Were he alive and reading today’s newspapers, Rogers might die laughing.

Laughing

For example, the Wall Street Journal reported in its April 13 print edition that Cerberus Capital Management LP, a “New York private-equity firm,” agreed to buy defense contractor DynCorp International for $1 billion. Cerberus, noted the Journal, paid $17.55 per share for DynCorp stock that the Friday before had closed at $11.75.

What’s so funny about that fat, rich buyout? Just three things.

First, the last major investment made by Cerberus was a $7.4 billion bet on Chrysler in 2007. Not long after betting those billions, Chrysler, like General Motors, turned belly-to-the sun.

Second, in 2006, the company initiated a $7.5 billion, majority purchase of (wait for it) GMAC, the finance arm of General Motors. Two years later, GMAC dove into the federal trough for bailout money to avoid a complete crack-up like its GM mama.

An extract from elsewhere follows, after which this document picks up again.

Computed values

According to PBE0-D3(BJ), gaseous AlMe2(Me-amd) (Me-amd: N,N'-dimethylacetamidinato) has a permanent dipole moment of 3.95 D, an E<sub>HOMO</sub> of -6.21 eV, a calculated E<sub>LUMO</sub> − E<sub>HOMO</sub> of 5.80 eV, a zero-point vibrational energy of 532.6 kJ mol⁻¹, a S°_298 of 486 J/(mol K) and a harmonic frequency of the strongest IR band of 1605 cm⁻¹. According to DFT (PBEsol), TiO<sub>2</sub>:Al,F (rutile, 1 Al_Ti + 1 F_O in 8 f.u.) (lowest arrangement found, (110) film clamped to the lattice of IrO2, space group Cm) (remark: not checked against measurements) has a ΔE<sub>strain</sub> relative to the unstrained structure of 138.2 meV per formula unit, a mean biaxial stress (negative if compressive) of 6.7 GPa, an in-plane misfit strain from the basal lattice constant (tensile positive) of -2.40 % and an imposed in-plane lattice strain via the c-axis length (+ = tensile) of 7.49 %. At the scalar-relativistic r2SCAN level, an isolated system of one neutral germanium atom and one neutral iodine atom (lowest electronic state found, relative to the separate atoms) (remark: not checked against measurements) shows an interatomic potential energy U(r) at r = 0.3 Å of 10089.5 eV, an interatomic potential energy U(r) at r = 0.35 Å of 6825.2 eV, an interatomic potential energy U(r) at r = 0.4 Å of 4806.3 eV, an interatomic potential energy U(r) at r = 0.45 Å of 3381.3 eV, an interatomic potential energy U(r) at r = 0.5 Å of 2436.2 eV and an interatomic potential energy U(r) at r = 0.6 Å of 1369.1 eV. At the harmonic transition-state theory on RPBE//rev-vdW-DF2 level, the reaction I2* → 2 I* on Ru/Si-terminated CsCl-type RuSi(110) (remark: no saddle, as the path falls straight to the products; a reactant or product has no intact minimum) shows a base-10 logarithm of the per-site reverse rate constant in s⁻¹ at 300 °C and unit coverages of 1.8. At the r2SCAN+rVV10 level, the short-circuited ZrB<sub>2</sub>/wz-GaN/ZrB<sub>2</sub> heterostructure (B-terminated electrodes, all layers (0001)-oriented) (8 cation planes thick, AlB2-type ZrB2 strained to fit the film, abrupt single-domain model, planes counted from the interface that the polarization points away from) (remark: not checked against measurements) shows a local cation–anion polar displacement normal to the interface at cation plane 7 of 0.66 angstrom and a local cation–anion polar displacement normal to the interface at cation plane 8 of 0.68 angstrom. According to rev-vdW-DF2//r2SCAN+rVV10, the etch step *ReCl3 + *Cl → ReCl4(g) (the Re is an adatom, and takes Cl from the terrace) on Re(0001) with 3.8×10¹⁴ cm⁻² Cl adsorbed on the terrace (1.05 nm² cell) (remark: not checked against measurements; the open-shell product is less sure; the path was followed in a higher electronic state) has an E<sub>des</sub>(product) of 5.05 eV. According to r2SCAN-D4//ωB97X-D3(BJ), the gas-phase ion-pair formation e⁻ + MgCl(OEt) → Mg(OEt)⁺ + Cl⁻ + e⁻ (remark: not checked against measurements) has a thermochemical threshold at 0 K of 8.49 eV. At the r2SCAN meta-GGA level, Si on Zr's site next to interstitial O in monoclinic ZrO2 in P21/c (charge 0, atom: O with 1 O at 1.46 Å, 1 Si at 1.75 Å and 1 Zr at 2.44 Å, part of the defect) shows a ground-state partial charge on oxygen from Bader analysis of -0.83 e.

And third, Cerberus’ chairman — the financial genius who signed off these two magnificent failures — was and remains John W. Snow, secretary of treasury under President George W. Bush.

In the paper

I’m not making this up. It was in the newspaper.

Also in the newspaper was an early April story noting that House Ag Committee Chairman Collin Peterson hopes to kick off the 2012 Farm Bill debate with “listening sessions” around the U.S. this year and Congressional hearings next year.

The goal, he explained, is to get a Farm Bill actually in place on time this time.

Recall that the 2007 bill was completed late in 2008 and went fully into effect in 2009.

Peterson, according to DTN, also noted he “will not increase overall spending on farm programs, adding he is willing to cut the farm bill only if all government programs are trimmed.”

Lists

That cloudy forecast got the farm groups’ attention and soon most were presenting Farm Bill shopping lists. Those lists included items like retaining the now under-fire crop insurance program, maintaining today’s $5.2 billion in annual direct program payments and, of course, anything that boosts “trade.”

The unified call for any trade-boosting measure comes on the heels of four, consecutive articles on the failed promises of ag trade written by our old friend Daryll Ray, director of the University of Tennessee’s Agricultural Policy Analysis Center. (Published in various newspapers around the U.S., all are archived under “March 2010” at http://agpolicy.org/articles10.html.)

Ray’s detailed examination of what he calls American ag policy’s “export-centric narrative” reveals several clear facts Farm Bill lobbyists and writers need to keep in mind when piecing together the 2012 law.

First, despite a half dozen export-directed Farm Bills since the late 1970s, the cumulative export volume of our big three commodities, corn, wheat and the soybean complex, “remained below its 1980 quantity. Clearly,” Ray writes, “ever-increasing upward shifts in crop export demand did not occur.”

Second, if you examine one of free trade’s basic articles of faith — that lower U.S. price supports will increase U.S. ag exports — you quickly learn that nothing is further from the truth. In fact, Ray’s research shows little, if any, correlation between the price of U.S. corn, wheat and soy products and export volumes.

Third, “Price declines [in corn, wheat and soy products] do not appear to be associated with increases in the value of exports as the export-centric narrative postulated.”

In short, Ray concludes, 30 years of an export-directed farm policy cannot be supported by actual facts.

Bad public policy, however, is often adopted despite the facts. For proof, do what Will Rogers used to do; just pick up a newspaper.